Aim of the task -
Would you output the entries below only from the line containing "Nb2Ru2CN in Pm" through the line containing "experimental value: K2ThCu2S4", exactly as they stand and with both ends included?

Stored items -
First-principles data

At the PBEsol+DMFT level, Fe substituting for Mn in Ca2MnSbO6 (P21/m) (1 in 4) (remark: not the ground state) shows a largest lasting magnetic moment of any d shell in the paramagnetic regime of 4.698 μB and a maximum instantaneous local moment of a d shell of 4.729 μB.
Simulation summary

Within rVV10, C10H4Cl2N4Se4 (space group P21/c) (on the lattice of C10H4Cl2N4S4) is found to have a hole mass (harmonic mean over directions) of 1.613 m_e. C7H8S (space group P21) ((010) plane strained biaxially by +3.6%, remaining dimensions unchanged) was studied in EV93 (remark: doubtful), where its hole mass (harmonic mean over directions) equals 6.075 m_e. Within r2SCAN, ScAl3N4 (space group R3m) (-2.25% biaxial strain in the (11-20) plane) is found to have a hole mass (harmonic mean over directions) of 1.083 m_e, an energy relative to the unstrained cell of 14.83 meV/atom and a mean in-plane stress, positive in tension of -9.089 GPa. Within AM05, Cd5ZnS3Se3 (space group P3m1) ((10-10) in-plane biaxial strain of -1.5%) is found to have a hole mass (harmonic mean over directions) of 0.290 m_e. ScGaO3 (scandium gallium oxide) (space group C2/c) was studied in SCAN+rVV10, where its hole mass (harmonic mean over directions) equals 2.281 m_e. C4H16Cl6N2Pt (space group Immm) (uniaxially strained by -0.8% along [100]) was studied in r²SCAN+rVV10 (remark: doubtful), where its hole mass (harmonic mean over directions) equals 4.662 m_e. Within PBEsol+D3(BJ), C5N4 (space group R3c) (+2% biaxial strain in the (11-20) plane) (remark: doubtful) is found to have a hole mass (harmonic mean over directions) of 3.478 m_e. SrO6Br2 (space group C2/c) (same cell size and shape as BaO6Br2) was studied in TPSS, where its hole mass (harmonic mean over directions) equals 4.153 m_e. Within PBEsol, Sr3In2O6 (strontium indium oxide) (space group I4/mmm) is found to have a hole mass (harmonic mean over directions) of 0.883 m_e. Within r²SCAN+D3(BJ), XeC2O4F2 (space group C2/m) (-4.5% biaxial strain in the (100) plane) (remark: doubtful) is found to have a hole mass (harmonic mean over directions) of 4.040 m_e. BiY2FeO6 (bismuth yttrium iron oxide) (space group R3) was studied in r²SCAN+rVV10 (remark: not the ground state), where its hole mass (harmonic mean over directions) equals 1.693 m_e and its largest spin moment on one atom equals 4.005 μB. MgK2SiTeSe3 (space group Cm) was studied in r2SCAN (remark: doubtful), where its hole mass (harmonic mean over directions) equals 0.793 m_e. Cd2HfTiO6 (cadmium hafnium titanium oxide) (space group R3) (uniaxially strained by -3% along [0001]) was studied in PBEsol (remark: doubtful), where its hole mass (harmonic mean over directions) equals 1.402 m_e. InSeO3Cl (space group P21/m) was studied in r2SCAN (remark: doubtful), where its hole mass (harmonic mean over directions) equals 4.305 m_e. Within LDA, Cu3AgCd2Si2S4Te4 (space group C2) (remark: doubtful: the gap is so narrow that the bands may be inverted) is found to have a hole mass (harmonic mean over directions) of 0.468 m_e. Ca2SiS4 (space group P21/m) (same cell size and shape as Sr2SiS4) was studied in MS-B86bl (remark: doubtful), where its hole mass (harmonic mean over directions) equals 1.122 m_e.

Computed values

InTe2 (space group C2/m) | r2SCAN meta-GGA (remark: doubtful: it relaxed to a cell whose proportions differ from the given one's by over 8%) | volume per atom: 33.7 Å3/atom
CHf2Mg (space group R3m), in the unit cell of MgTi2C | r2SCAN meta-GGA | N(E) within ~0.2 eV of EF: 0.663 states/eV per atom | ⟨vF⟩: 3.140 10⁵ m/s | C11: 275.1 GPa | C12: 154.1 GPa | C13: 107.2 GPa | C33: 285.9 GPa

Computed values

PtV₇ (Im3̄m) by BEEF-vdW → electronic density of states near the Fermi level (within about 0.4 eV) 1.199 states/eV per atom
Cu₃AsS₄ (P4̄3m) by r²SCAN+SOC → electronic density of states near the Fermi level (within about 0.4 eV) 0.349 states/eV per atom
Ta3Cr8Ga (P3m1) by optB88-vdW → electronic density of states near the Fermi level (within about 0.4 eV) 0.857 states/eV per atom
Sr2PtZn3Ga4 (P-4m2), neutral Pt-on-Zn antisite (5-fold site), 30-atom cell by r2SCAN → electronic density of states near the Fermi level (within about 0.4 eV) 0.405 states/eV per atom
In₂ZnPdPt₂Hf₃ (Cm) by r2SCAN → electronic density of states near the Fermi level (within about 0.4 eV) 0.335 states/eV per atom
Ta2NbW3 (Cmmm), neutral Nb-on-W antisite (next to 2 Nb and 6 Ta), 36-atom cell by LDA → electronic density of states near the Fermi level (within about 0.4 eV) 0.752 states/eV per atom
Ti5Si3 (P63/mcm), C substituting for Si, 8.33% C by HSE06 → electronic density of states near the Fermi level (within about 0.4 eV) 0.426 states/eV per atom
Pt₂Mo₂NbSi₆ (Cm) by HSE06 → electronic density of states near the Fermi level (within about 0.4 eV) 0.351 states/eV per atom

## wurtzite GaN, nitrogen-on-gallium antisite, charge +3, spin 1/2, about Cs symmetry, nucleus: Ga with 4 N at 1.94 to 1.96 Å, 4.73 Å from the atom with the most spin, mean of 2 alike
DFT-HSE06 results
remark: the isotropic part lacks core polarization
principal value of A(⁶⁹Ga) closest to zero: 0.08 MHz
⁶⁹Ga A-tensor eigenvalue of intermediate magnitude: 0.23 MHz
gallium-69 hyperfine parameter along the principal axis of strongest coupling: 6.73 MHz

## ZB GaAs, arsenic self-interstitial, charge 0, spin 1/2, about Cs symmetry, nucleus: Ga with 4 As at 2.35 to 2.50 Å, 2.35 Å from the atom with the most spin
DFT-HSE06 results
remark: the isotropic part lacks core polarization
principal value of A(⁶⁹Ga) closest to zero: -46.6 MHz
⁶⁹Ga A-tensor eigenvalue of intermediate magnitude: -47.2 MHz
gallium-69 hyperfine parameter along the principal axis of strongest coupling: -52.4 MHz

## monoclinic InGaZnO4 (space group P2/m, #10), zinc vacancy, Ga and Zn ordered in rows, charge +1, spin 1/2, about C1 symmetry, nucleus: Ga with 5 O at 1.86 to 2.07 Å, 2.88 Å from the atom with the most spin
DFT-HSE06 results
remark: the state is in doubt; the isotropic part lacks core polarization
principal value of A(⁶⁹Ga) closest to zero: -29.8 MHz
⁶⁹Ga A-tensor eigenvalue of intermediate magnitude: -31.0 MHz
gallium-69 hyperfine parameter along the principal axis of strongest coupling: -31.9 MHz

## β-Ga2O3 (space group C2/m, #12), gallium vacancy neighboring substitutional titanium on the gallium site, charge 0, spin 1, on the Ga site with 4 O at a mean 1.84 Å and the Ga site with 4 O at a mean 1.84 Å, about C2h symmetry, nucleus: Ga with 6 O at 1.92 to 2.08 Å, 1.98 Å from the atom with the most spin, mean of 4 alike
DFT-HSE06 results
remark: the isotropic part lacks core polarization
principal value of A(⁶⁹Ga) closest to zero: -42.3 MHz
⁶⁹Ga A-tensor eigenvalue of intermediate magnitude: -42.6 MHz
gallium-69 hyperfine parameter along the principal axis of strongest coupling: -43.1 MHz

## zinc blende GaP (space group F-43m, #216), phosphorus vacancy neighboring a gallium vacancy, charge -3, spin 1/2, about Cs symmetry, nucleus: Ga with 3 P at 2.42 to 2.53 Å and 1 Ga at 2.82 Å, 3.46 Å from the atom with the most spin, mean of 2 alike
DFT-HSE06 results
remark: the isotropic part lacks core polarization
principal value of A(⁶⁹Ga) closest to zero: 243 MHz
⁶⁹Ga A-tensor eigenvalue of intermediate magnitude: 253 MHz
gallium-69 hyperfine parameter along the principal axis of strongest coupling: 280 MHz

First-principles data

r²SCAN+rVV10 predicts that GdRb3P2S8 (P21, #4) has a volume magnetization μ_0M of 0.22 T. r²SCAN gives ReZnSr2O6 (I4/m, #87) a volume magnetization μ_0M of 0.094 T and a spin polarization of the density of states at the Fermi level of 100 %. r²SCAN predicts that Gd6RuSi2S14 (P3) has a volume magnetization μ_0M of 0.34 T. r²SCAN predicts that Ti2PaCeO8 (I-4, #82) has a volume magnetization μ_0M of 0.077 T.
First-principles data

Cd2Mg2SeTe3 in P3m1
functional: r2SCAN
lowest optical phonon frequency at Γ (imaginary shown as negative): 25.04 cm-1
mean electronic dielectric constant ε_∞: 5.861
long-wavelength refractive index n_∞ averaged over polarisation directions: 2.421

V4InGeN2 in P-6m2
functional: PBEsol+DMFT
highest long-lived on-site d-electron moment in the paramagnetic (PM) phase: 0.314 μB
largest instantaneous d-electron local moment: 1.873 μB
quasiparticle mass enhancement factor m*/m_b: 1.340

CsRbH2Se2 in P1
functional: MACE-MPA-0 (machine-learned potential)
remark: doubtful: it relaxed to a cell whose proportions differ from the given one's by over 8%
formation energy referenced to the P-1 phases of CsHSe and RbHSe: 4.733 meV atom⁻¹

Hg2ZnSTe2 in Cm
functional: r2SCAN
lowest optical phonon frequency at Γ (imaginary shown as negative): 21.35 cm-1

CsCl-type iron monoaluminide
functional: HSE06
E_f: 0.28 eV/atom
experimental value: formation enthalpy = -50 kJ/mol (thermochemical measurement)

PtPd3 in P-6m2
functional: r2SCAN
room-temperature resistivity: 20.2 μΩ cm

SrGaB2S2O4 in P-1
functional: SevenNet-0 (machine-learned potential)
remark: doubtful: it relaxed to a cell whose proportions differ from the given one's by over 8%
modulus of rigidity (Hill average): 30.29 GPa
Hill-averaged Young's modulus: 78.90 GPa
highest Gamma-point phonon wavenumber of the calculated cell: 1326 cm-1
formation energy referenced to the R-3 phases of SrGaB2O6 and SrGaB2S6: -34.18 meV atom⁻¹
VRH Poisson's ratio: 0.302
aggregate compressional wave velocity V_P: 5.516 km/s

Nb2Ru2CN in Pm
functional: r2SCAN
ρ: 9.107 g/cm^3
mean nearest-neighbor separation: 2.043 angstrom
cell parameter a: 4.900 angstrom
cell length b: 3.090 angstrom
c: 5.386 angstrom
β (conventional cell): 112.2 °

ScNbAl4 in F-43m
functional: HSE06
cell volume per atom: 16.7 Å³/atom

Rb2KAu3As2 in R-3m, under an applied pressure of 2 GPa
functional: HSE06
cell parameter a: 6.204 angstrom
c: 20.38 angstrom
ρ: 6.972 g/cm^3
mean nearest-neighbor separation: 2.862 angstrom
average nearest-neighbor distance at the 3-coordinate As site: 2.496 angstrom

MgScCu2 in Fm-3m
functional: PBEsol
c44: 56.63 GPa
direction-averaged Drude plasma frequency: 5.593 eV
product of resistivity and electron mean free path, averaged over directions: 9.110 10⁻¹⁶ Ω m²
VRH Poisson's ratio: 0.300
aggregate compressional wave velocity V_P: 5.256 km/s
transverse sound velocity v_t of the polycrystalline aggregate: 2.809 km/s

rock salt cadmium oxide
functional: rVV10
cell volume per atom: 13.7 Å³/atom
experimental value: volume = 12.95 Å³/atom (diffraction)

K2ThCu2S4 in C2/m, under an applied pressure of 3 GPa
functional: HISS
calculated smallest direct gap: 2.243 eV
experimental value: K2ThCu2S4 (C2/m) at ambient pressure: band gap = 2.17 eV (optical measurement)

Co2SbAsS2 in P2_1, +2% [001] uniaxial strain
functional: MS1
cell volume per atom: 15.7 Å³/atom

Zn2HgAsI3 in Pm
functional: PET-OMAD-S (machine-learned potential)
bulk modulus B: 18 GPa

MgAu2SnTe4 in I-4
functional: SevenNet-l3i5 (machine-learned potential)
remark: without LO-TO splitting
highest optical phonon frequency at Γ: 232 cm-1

Response to this exercise -
Nb2Ru2CN in Pm
functional: r2SCAN
ρ: 9.107 g/cm^3
mean nearest-neighbor separation: 2.043 angstrom
cell parameter a: 4.900 angstrom
cell length b: 3.090 angstrom
c: 5.386 angstrom
β (conventional cell): 112.2 °

ScNbAl4 in F-43m
functional: HSE06
cell volume per atom: 16.7 Å³/atom

Rb2KAu3As2 in R-3m, under an applied pressure of 2 GPa
functional: HSE06
cell parameter a: 6.204 angstrom
c: 20.38 angstrom
ρ: 6.972 g/cm^3
mean nearest-neighbor separation: 2.862 angstrom
average nearest-neighbor distance at the 3-coordinate As site: 2.496 angstrom

MgScCu2 in Fm-3m
functional: PBEsol
c44: 56.63 GPa
direction-averaged Drude plasma frequency: 5.593 eV
product of resistivity and electron mean free path, averaged over directions: 9.110 10⁻¹⁶ Ω m²
VRH Poisson's ratio: 0.300
aggregate compressional wave velocity V_P: 5.256 km/s
transverse sound velocity v_t of the polycrystalline aggregate: 2.809 km/s

rock salt cadmium oxide
functional: rVV10
cell volume per atom: 13.7 Å³/atom
experimental value: volume = 12.95 Å³/atom (diffraction)

K2ThCu2S4 in C2/m, under an applied pressure of 3 GPa
functional: HISS
calculated smallest direct gap: 2.243 eV
experimental value: K2ThCu2S4 (C2/m) at ambient pressure: band gap = 2.17 eV (optical measurement)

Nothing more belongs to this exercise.